Saint Helena (Latin: Flavia Iulia Helena Augusta) also known as Saint Helen, Helena Augusta or Helena of Constantinople (ca. 246/50 – 18 August 330) was the consort of Emperor Constantius, and the mother of Emperor Constantine I. She is traditionally credited with finding the relics of the True Cross.
Helena's birthplace is not known with certainty. The sixth-century historian Procopius is the earliest authority for the statement that Helena was a native of Drepanum, in the province of Bithynia in Asia Minor. Her son Constantine renamed the city "Helenopolis" after her death in 328, giving rise to the belief that the city was her birthplace. Although he might have done so in honor of her birthplace, Constantine probably had other reasons for doing so.
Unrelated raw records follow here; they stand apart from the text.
DFT results

According to r²SCAN+D3(BJ)-ATM, monoclinic Sr2ZnO2Cl2 [C2/m, monoclinic] has a direction-averaged hole mass m_h (harmonic mean) of 2.339 mₑ.

At the WC level, Rb3GaF6 [P-1] (remark: doubtful) shows a direction-averaged hole mass m_h (harmonic mean) of 4.978 mₑ.

According to LDA, monoclinic Au3NbSe2STe [Cm, monoclinic] has a direction-averaged hole mass m_h (harmonic mean) of 0.414 mₑ and an Au3NbSe3Te–Au3NbS3Te mixing energy (R3m endmembers as reference) of -3.999 meV per atom.

At the r2SCAN level, orthorhombic InAsO4 [Cmmm, orthorhombic] shows a direction-averaged hole mass m_h (harmonic mean) of 1.514 mₑ, a polycrystalline shear modulus in the Voigt-Reuss-Hill approximation of 90.60 GPa, an isotropic Young's modulus in the Voigt–Reuss–Hill (VRH) scheme of 236.1 GPa, an isotropic Poisson ratio (VRH) of 0.303 and an isotropic aggregate V_P of 7.097 km/s.

At the LDA level, rhombohedral In3AlS6 (indium aluminum sulfide) [R3, rhombohedral] shows a direction-averaged hole mass m_h (harmonic mean) of 0.650 mₑ.

At the r2SCAN level, orthorhombic BaSrZnSb2 (barium strontium zinc antimonide) [Cmc21, orthorhombic] shows a direction-averaged hole mass m_h (harmonic mean) of 0.235 mₑ.

According to PBEsol, GaAl6As5P2 [R3m] has a direction-averaged hole mass m_h (harmonic mean) of 0.239 mₑ, a polycrystalline shear modulus in the Voigt-Reuss-Hill approximation of 41.85 GPa, an isotropic Young's modulus in the Voigt–Reuss–Hill (VRH) scheme of 106.0 GPa, an elastic constant C11 of 139.9 GPa and an elastic constant C12 of 48.23 GPa.

According to PBEsol, rhombohedral MgHgS2 (magnesium mercury sulfide) [R-3m, rhombohedral] has a direction-averaged hole mass m_h (harmonic mean) of 0.963 mₑ.

At the PBEsol level, Ca2NBr [R3m] (remark: doubtful) shows a direction-averaged hole mass m_h (harmonic mean) of 2.708 mₑ.

At the LDA level, RbLiSnCl6 [P312] (remark: doubtful) shows a direction-averaged hole mass m_h (harmonic mean) of 5.176 mₑ.

At the r2SCAN level, orthorhombic SnGe2SiO8 [Immm, orthorhombic] shows a direction-averaged hole mass m_h (harmonic mean) of 1.351 mₑ, a polycrystalline shear modulus in the Voigt-Reuss-Hill approximation of 130.8 GPa, an isotropic Young's modulus in the Voigt–Reuss–Hill (VRH) scheme of 332.4 GPa, an isotropic Poisson ratio (VRH) of 0.271 and an isotropic aggregate V_P of 8.316 km/s.

According to AM05, tetragonal Rb3KNa4S4 (rubidium potassium sodium sulfide) [I4mm, tetragonal] has a direction-averaged hole mass m_h (harmonic mean) of 1.420 mₑ and a KNaS–RbNaS mixing energy (P4/nmm endmembers as reference) of 1.926 meV per atom.

According to LDA, trigonal Sr2PbS3 (strontium lead sulfide) [P-3m1, trigonal] has a direction-averaged hole mass m_h (harmonic mean) of 0.450 mₑ.

According to mBJ, rhombohedral HfSn3S5Se3 [R3m, rhombohedral] has a direction-averaged hole mass m_h (harmonic mean) of 0.651 mₑ.

At the optB88-vdW level, monoclinic Na6H4IBr [C2/m, monoclinic] shows a direction-averaged hole mass m_h (harmonic mean) of 0.698 mₑ.

According to PBEsol, RbLuIn2I6 [R3] has a direction-averaged hole mass m_h (harmonic mean) of 0.680 mₑ, a polycrystalline shear modulus in the Voigt-Reuss-Hill approximation of 2.08 GPa, an isotropic Young's modulus in the Voigt–Reuss–Hill (VRH) scheme of 5.91 GPa, an elastic constant C11 of 16.41 GPa and an elastic constant C12 of 14.28 GPa.

According to rev-vdW-DF2, rhombohedral ZnGeTe2 [R3m, rhombohedral] has a direction-averaged hole mass m_h (harmonic mean) of 0.601 mₑ, a polycrystalline shear modulus in the Voigt-Reuss-Hill approximation of 18.75 GPa, an isotropic Young's modulus in the Voigt–Reuss–Hill (VRH) scheme of 48.45 GPa, an elastic constant C11 of 67.33 GPa and an elastic constant C12 of 28.44 GPa.

According to MS-PBEl, tetragonal MgK2ZnH4F2 [I4/mmm, tetragonal] has a direction-averaged hole mass m_h (harmonic mean) of 0.624 mₑ.

At the r2SCAN level, rhombohedral Mg2PH [R-3m, rhombohedral] (remark: doubtful) shows a direction-averaged hole mass m_h (harmonic mean) of 0.483 mₑ.

At the r2SCAN level, orthorhombic K2Li4PSb [Pmm2, orthorhombic] shows a direction-averaged hole mass m_h (harmonic mean) of 0.426 mₑ.

According to r²SCAN+D3(BJ)-ATM, monoclinic K2Al2Se3Te [C2, monoclinic] has a direction-averaged hole mass m_h (harmonic mean) of 0.773 mₑ.

According to HSE06, orthorhombic Sr3SiO [Imma, orthorhombic] has a direction-averaged hole mass m_h (harmonic mean) of 0.142 mₑ.

According to r2SCAN, monoclinic YIn2ScN4 (yttrium indium scandium nitride) [Pm, monoclinic] has a direction-averaged hole mass m_h (harmonic mean) of 1.544 mₑ.

At the PBEsol level, hexagonal SrCa2I6 (strontium calcium iodide) [P-6, hexagonal] (remark: doubtful) shows a direction-averaged hole mass m_h (harmonic mean) of 0.819 mₑ.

The Byzantinist Cyril Mango has argued that Helenopolis was refounded to strengthen the communication network around his new capital in Constantinople, and was renamed to honor Helena, not to mark her birthplace. There is another Helenopolis, in Palestine, but its exact location is unknown. This city, and the province of Helenopontus in the Diocese of Pontus, were probably both named after Constantine's mother.
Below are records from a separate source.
{"compound": "amorphous Ga-Zn oxide (Ga:Zn = 1:1)", "system": "Ga atom (bonded to 4 O; 1.79 Å from the defect) at an O vacancy (charge +2; the missing O was bonded to 1 Ga and 2 Zn; nearest metals Ga at 1.8 Å, Zn at 2.1 Å, Zn at 2.2 Å, Ga at 3.2 Å and Zn at 3.5 Å)", "method": "r2SCAN", "remark": "not checked against measurements; a learned potential made the glass; without the cell's charged background, about 0.2 eV higher per unit of positive charge; with the core hole its sign may differ", "initial-state Ga 1s core-level binding energy shift relative to the Ga average in the defect-free film [eV]": 0.40, "initial-state Ga 1s core-level binding energy shift relative to the same atom in the defect-free structure [eV]": 0.39}
{"compound": "copper dialuminide", "space_group": "I4/mcm", "system": "manganese at the aluminum position", "method": "PBEsol", "on-site magnetic moment of the Mn point defect, component along the net moment of the supercell [μB]": 3.29}
{"compound": "a-HfO2", "system": "reaction Hf-O + HCl → Hf-Cl + H-O of one molecule with one Hf-O bond, for one 2.12 Å Hf–O linkage taken as typical, its attacked Hf having 6 bonds to O and its outgoing O bridging 4 Hf at 89°, 102° and 137° to the linkage", "method": "r2SCAN+rVV10", "remark": "a learned potential made the glass; other bonds change too; the molecule falls apart with no barrier", "ΔZPE of reaction (vs. free molecule + bare glass) [eV]": 0.16}
{"compound": "the reaction cyclo[C(C(CH)(CH2))CH(O)CHC(C)CHCH]* → cyclo[C(C(C)(CH2))CH(O)CHC(C)CHCH]* + H* on Ru(0001)", "method": "optB88-vdW//rev-vdW-DF2", "remark": "the same calculation in rev-vdW-DF2 missed its lab check", "reaction barrier measured from the adsorbed reactant [eV]": 0.49}
{"compound": "amorphous InGaZnO4", "system": "Ga atom (neighbours O at 1.91, 1.95, 2.06 and 2.06 Å; H at 1.57 Å; nearest metal Ga at 2.94 Å; 1.57 Å from the defect) at an O vacancy holding one H (charge +1; as H on metal; the missing O was bonded to 2 Ga and 1 Zn; nearest metals Ga at 1.9 Å, Zn at 2.4 Å, Ga at 2.9 Å, Ga at 3.0 Å and In at 3.5 Å)", "method": "r2SCAN", "remark": "not checked against measurements; a learned potential made the glass; without the cell's charged background, about 0.2 eV higher per unit of positive charge; with the core hole its sign may differ", "initial-state Ga 1s core-level binding energy shift relative to the Ga average in the defect-free film [eV]": -0.18, "initial-state Ga 1s core-level binding energy shift relative to the same atom in the defect-free structure [eV]": -0.07}
{"compound": "amorphous InGaZnO4 capped with amorphous HfO2", "system": "Zn atom (bonded to 4 O at 1.85 to 2.10 Å; 2.1 Å from the defect's centre; 1.4 Å into the amorphous HfO2 from the interface) at an O vacancy with added 2 F (charge 0; 0.8 Å into the amorphous HfO2 from the interface) in a stack", "method": "r2SCAN ΔSCF on HSE06 geometries", "remark": "atoms' shifts narrowly missed their lab check; one small model of the interface; includes a wider rearrangement of the stack; atoms move off their sites; the band offset between the layers probably has the wrong sign", "zinc 2p binding energy minus its average over the interior of the amorphous InGaZnO4 lacking the defect [eV]": -0.34}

The bishop and historian Eusebius of Caesarea states that she was about 80 on her return from Palestine. Since that journey has been dated to 326–28, Helena was probably born in 248 or 250. Little is known of her early life. Fourth-century sources, following Eutropius' "Breviarium," record that she came from a low background. Saint Ambrose was the first to call her a stabularia, a term translated as "stable-maid" or "inn-keeper". He makes this fact a virtue, calling Helena a bona stabularia, a "good stable-maid". Other sources, especially those written after Constantine's proclamation as emperor, gloss over or ignore her background.
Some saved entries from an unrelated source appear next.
Simulation summary

| Crystal | Space group | Case | Theory | Remark | Result |
|---|---|---|---|---|---|
| zinc-blende InP | F-43m | interstitial Al | DD-RSH-CAM | a lower state may be missing; this method missed its lab check on levels | ZPL (h⁺ capture at q = +2) 0.81 eV; lattice relaxation energy for hole capture by the +2 charge state 0.18 eV; average vibrational quantum for hole capture by a center of charge +2 28 meV; lower bound on the Huang–Rhys factor S for hole capture in charge state +2 6.5; classical barrier for nonradiative hole capture in charge state +2 0.55 eV; vertical emission energy for radiative hole capture by the +2 state 0.63 eV |
| uncovered Ru(0001) surface | - | reaction N2H4 → NH2* + NH2* (dissociative adsorption), in-plane supercell area 1.01 nm² | r2SCAN+rVV10 | - | d(N–N) at the TS (bond cleaved) 1.90 Å; lower-bound estimate of the transition structure's imaginary frequency 425 cm⁻¹ |
| reaction Co(tmeda)Cl2* → Co(CH3N(CH3)CH2CHN(CH3)CH3)Cl2* + H* on Si-terminated CoSi2(111) | - | tmeda: tetramethylethylenediamine | harmonic transition-state theory on rev-vdW-DF2 | this method missed its lab check on barriers; the path may rise further; the barrier may be too low, as DFT didn't follow the whole path; only an estimate, as no saddle converged | log₁₀ of the forward rate constant k$_{f}$ (s⁻¹) at 200 °C -4.4; log₁₀ of the forward rate constant k$_{f}$ (s⁻¹) at 300 °C -1.8; log₁₀ of the forward rate constant k$_{f}$ (s⁻¹) at 400 °C 0.1; log10 of the reactive sticking coefficient at 300 °C -2.8 |
| InGaZnO$_{4}$ (amorphous) | - | Ga atom (bonded to 5 O; 3.51 Å from the defect) at interstitial H (charge -1; as a hydroxyl; nearest metals Ga at 2.3 Å, Ga at 2.4 Å, Zn at 2.4 Å, In at 2.6 Å and Zn at 2.7 Å) | r2SCAN | such values missed their lab check; a learned potential made the glass; it may ionize in a larger cell; metals trap two of the electrons, and in HSE06 such forms are almost never as stable as charge +1; includes a lasting rearrangement of the glass | ⁷¹Ga C_Q 14.9 MHz; asymmetry parameter η of the electric field gradient tensor 0.83 |
| hydrolysis of the Si–O bond in Si(OH)$_{3}$-OZr(OH)$_{3}$ (zirconium silicate cluster model) by water in aqueous solution | - | extra explicit H2O: 3, medium: pure water, mechanism: associative | r2SCAN-D4/SMD//B3LYP-D4 | this method missed its lab check; includes the metal's uptake of water; the metal may hold too few waters; forms with a further bridge, which can be much lower, were left out | ΔG$_{RC}$ relative to isolated reactants (T = 25 °C) -44.4 kJ/mol; ΔG at 25 °C from the separated reactants to the first transition state (Si–O bond formation with hydrogen transfer) 27.0 kJ/mol; relative Gibbs energy of the intermediate adduct (25 °C, separated reactants taken as zero) 5.4 kJ/mol; Gibbs free energy change ΔG on going from the separated reactants to the second TS (Si–O scission) at 25 °C 19.3 kJ/mol; free energy of the product complex with respect to the isolated reactants at 25 °C -19.8 kJ/mol |
| pseudomorphic iridium on hafnium (0001) | - | 2 ML coverage | r2SCAN+rVV10 | the slab's magnetism may be an artefact | E$_{vac}$ − E$_{F}$ 5.17 eV; shortest interfacial bond length to substrate Hf 2.69 Å; abs(μ$_{spin}$) per atom (Hirshfeld, top layer) 1.38 μB; surface d-band center vs. E$_{F}$, top layer -1.59 eV |
| wurtzite AlN(0001) capacitor with short-circuited Al(001) electrodes | - | single-domain film of 8 cation layers, abrupt interfaces, fcc-Al coherently strained to the film | r2SCAN+rVV10 | not checked against measurements | bulk ⟨Δz⟩ (mean out-of-plane polar cation–anion offset) 0.59 Å |
| indium- and niobium-codoped Hf$_{0.5}$Zr$_{0.5}$O$_{2}$, space group Pbcn (No. 60), cation-site fractions 12.5% In and 12.5% Nb | - | fully relaxed, single Hf$_{12}$Zr$_{12}$In$_{4}$Nb$_{4}$O$_{64}$ SQS | r2SCAN | not checked against measurements | shortest cell edge in the pseudocubic setting 4.921 Å; second-longest pseudocubic lattice parameter 5.221 Å; long-axis lattice parameter of the pseudocubic cell 5.749 Å |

It is unknown where she first met Constantius. The historian Timothy Barnes has suggested that Constantius, while serving under Emperor Aurelian, could have met her while stationed in Asia Minor for the campaign against Zenobia. Barnes calls attention to an epitaph at Nicomedia of one of Aurelian's protectors, which could indicate the emperor's presence in the Bithynian region soon after 270. The precise legal nature of the relationship between Helena and Constantius is also unknown. The sources are equivocal on the point, sometimes calling Helena Constantius' "wife", and sometimes calling her his "concubine". Jerome, perhaps confused by the vague terminology of his own sources, manages to do both. Some scholars, such as the historian Jan Drijvers, assert that Constantius and Helena were joined in a common-law marriage, a cohabitation recognized in fact but not in law. Others, like Timothy Barnes, assert that Constantius and Helena were joined in an official marriage, on the grounds that the sources claiming an official marriage are more reliable.
Helena gave birth to the future emperor Constantine I on the 27th of February of an uncertain year soon after 270 (probably around 272). At the time, she was in Naissus (Niš, Serbia). Constantius divorced Helena at some time before 289, when he married Theodora, Maximian's daughter. (The narrative sources date the marriage to 293, but the Latin panegyric of 289 refers to the couple as already married.) Helena never remarried and lived for a while in obscurity, though close to her only son, who had a deep regard and affection for her.
Constantine was proclaimed Augustus of the Roman Empire in 306 by Constantius' troops after the latter had died, and following his elevation his mother was brought back to the public life and the imperial court. She received the title of Augusta in 325 and died in 330 with her son at her side. Her sarcophagus is on display in the Pio-Clementine Vatican Museum, although the connection is often questioned. The elaborate reliefs contain hunting scenes. During her life, she gave many presents to the poor, released prisoners and mingled with the ordinary worshipers in modest attire.
She is considered by the Eastern Orthodox, Oriental Orthodox and Roman Catholic churches as a saint, famed for her piety. Her feast day as a saint of the Orthodox Christian Church is celebrated with her son on 21 May, the "Feast of the Holy Great Sovereigns Constantine and Helen, Equal to the Apostles." Her feast day in the Roman Catholic Church falls on 18 August. Her feast day in the Coptic Orthodox Church is on 9 Pashons. Eusebius records the details of her pilgrimage to Palestine and other eastern provinces (though not her discovery of the True Cross). She is the patron saint of new discoveries.